Abstract

It is perhaps a truism to state that the further north the community, the more the diet is likely to be dominated by animal products. Whilst barley (bygg) was grown in the Northern Isles, the Faroes and Iceland (Fenton 1978;Fridriksson 1960),cultivation declined in many parts of the region through the late medieval period. Wild lyme grass (Leymus arenarius) was harvested and eaten as a cereal in parts of Iceland (Guomundsson 1996).Most Norse Greenlanders, however, knew no bread, as a fourteenth century source, the King's Mirror (KM 17, Larson 1917)notes, and as Erik the Red's Saga implies (Magnusson and Palsson 1965, 92), beer was also unknown, a factor which may have been more important in a chieftains' society. Contemporary documentary sources in Iceland stress the importance of the secondary products of milk, cheese and whey, prepared from sheep as well as cow's milk, in basic subsistence (Aoalsteinsson 1991),supplemented by some domestic animal meat and fish,with seal in coastal regions (Amorosi 1996).

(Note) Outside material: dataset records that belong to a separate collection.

DFT results

1. W-Co compound WCo<sub>3</sub> in Pm-3m: r²SCAN+rVV10 volume per atom 11.2 Å3/atom [lab value: WCo3 (P63/mmc): volume 11.69 Å³/atom (diffraction)]
2. Sb<sub>4</sub>Se<sub>2</sub>STe<sub>3</sub> in Cm: DFT-PBEsol volume per atom 28.0 Å3/atom
3. Mg<sub>4</sub>Zn<sub>3</sub>O<sub>7</sub> (magnesium zinc oxide) in R-3m, -1.5% [1-100] uniaxial strain: DFT-PBEsol volume per atom 9.4 Å3/atom
4. cubic cesium lead tribromide, +2.4% [110] uniaxial strain: DFT-PBE volume per atom 43.6 Å3/atom [lab value: unstrained CsPbBr3 (Pm-3m): volume 40.45 Å³/atom (diffraction)]
5. CsCl-type lithium auride in Pm-3m: LAK volume per atom 16.6 Å3/atom
6. Nb<sub>4</sub>VSe<sub>8</sub> (niobium vanadium selenide) in P6<sub>3</sub>/mmc, under 4 GPa: PET-OMat-S (machine-learned potential) volume per atom 19.9 Å3/atom
7. InGa<sub>2</sub>AlS<sub>6</sub> (indium gallium aluminum sulfide) in Cm: DFT-PBE volume per atom 20.9 Å3/atom
8. CSi<sub>7</sub> in Pm: DFT-PBE volume per atom 17.6 Å3/atom
9. tungsten trisulphide (WS<sub>3</sub>) in P4/nmm: DFT-PBE volume per atom 33.0 Å3/atom
10. Li<sub>2</sub>SbNbO<sub>6</sub> in P4/m: DFT-PBEsol volume per atom 11.2 Å3/atom
11. Cr<sub>6</sub>Tb<sub>2</sub>AsP<sub>4</sub> in I4/mmm: DFT-PBE volume per atom 15.5 Å3/atom
12. Ti<sub>2</sub>MgO<sub>4</sub> spinel in Fd-3m, -1.6% equibiaxial strain in (001): PET-OMat-S (machine-learned potential) volume per atom 11.0 Å3/atom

{"formula": "orthorhombic ordered Ga0.5Al0.5N", "sg": "Pna2_1, no. 33", "case": "(010) facet, film thickness 15.7 Å", "xc": "HSE06 hybrid DFT", "E_vac − E_CBM [eV]": 2.72}
{"formula": "monoclinic ordered PbS0.5Te0.5", "sg": "C2/m, no. 12", "case": "(001) facet, film thickness 21.5 Å", "xc": "HSE06 hybrid DFT", "E_vac − E_CBM [eV]": 3.39}
{"formula": "tetragonal lithium hexafluoroplatinate(IV) (Li2PtF6)", "sg": "P4_2/mnm, no. 136", "case": "(100) facet, film thickness 4.6 Å", "xc": "HSE06 hybrid DFT", "E_vac − E_CBM [eV]": 6.91}
{"formula": "orthorhombic mercuric selenide (HgSe)", "sg": "Pmmn, no. 59", "case": "(001) facet, film thickness 6.4 Å", "xc": "HSE06 hybrid DFT", "E_vac − E_CBM [eV]": 4.21}
{"formula": "rhombohedral Zn3BeS2Se2", "sg": "R3m, no. 160", "case": "(11-20) facet, film thickness 3.8 Å", "xc": "r2SCAN meta-GGA", "E_vac − E_CBM [eV]": 2.87}
{"formula": "monoclinic HfSn2S6 (hafnium tin sulfide)", "sg": "C2/m, no. 12", "case": "2D sheet, 2-layer-thick film", "xc": "HSE06@PBE", "E_vac − E_CBM [eV]": 5.32}
{"formula": "rhombohedral hafnium disulphide (HfS2)", "sg": "R-3m, no. 166", "case": "2D sheet, 1L nanosheet", "xc": "r2SCAN+rVV10", "E_vac − E_CBM [eV]": 5.06}
{"formula": "monoclinic AgZnGaSe3 (silver zinc gallium selenide)", "sg": "Cm, no. 8", "case": "(010) facet, film thickness 4.0 Å", "xc": "HSE06 hybrid DFT", "E_vac − E_CBM [eV]": 3.29}
{"formula": "trigonal WAlN2 (tungsten aluminum nitride)", "sg": "P3m1, no. 156", "case": "(11-20) facet, film thickness 4.5 Å", "xc": "optB88-vdW", "E_vac − E_CBM [eV]": 3.71}
{"formula": "monoclinic USb2O6", "sg": "C2/m, no. 12", "case": "2D sheet, 2-layer-thick film", "xc": "r2SCAN+D3(BJ)", "E_vac − E_CBM [eV]": 4.32}
{"formula": "monoclinic La2NiTiO6 (lanthanum nickel titanium oxide)", "sg": "P2_1/c, no. 14", "case": "(010) facet, film thickness 5.5 Å", "xc": "WC", "E_vac − E_CBM [eV]": 3.69}
{"formula": "rhombohedral LaH2Cl", "sg": "R-3m, no. 166", "case": "2D sheet, 2-layer-thick film", "xc": "rVV10", "E_vac − E_CBM [eV]": 4.11}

The Norse Greenlanders appear to have made the most extensive use of wild resources, exploiting a combination of seal and caribou rather than fish, yet their settlement pattern strongly indicates the determining role of the scattered pasture plant communities that provided fodder for their small herds and flocks (McGovern 1992). Faroese, Shetlanders and Orcadians exploited varying combinations of domestic, marine and some terrestrial wild resources, but secondary products from both cows and sheep remained a key element in basic subsistence (cf. Bigelow 1985;Aoalsteinsson 1991; McGovern 1992). This paper examines the sources and politics of fodder on the North Atlantic islands, and considers some of the palaeoecological signatures of the material. Cereal growing has never been a vital component of fodder production over much of these northern areas and it is little considered here. The exploitation of heathlands, doubtless of great importance to Norse settlers (cf. Kaland 1986), would merit a paper in its own right and is a topic which must be neglected likewise.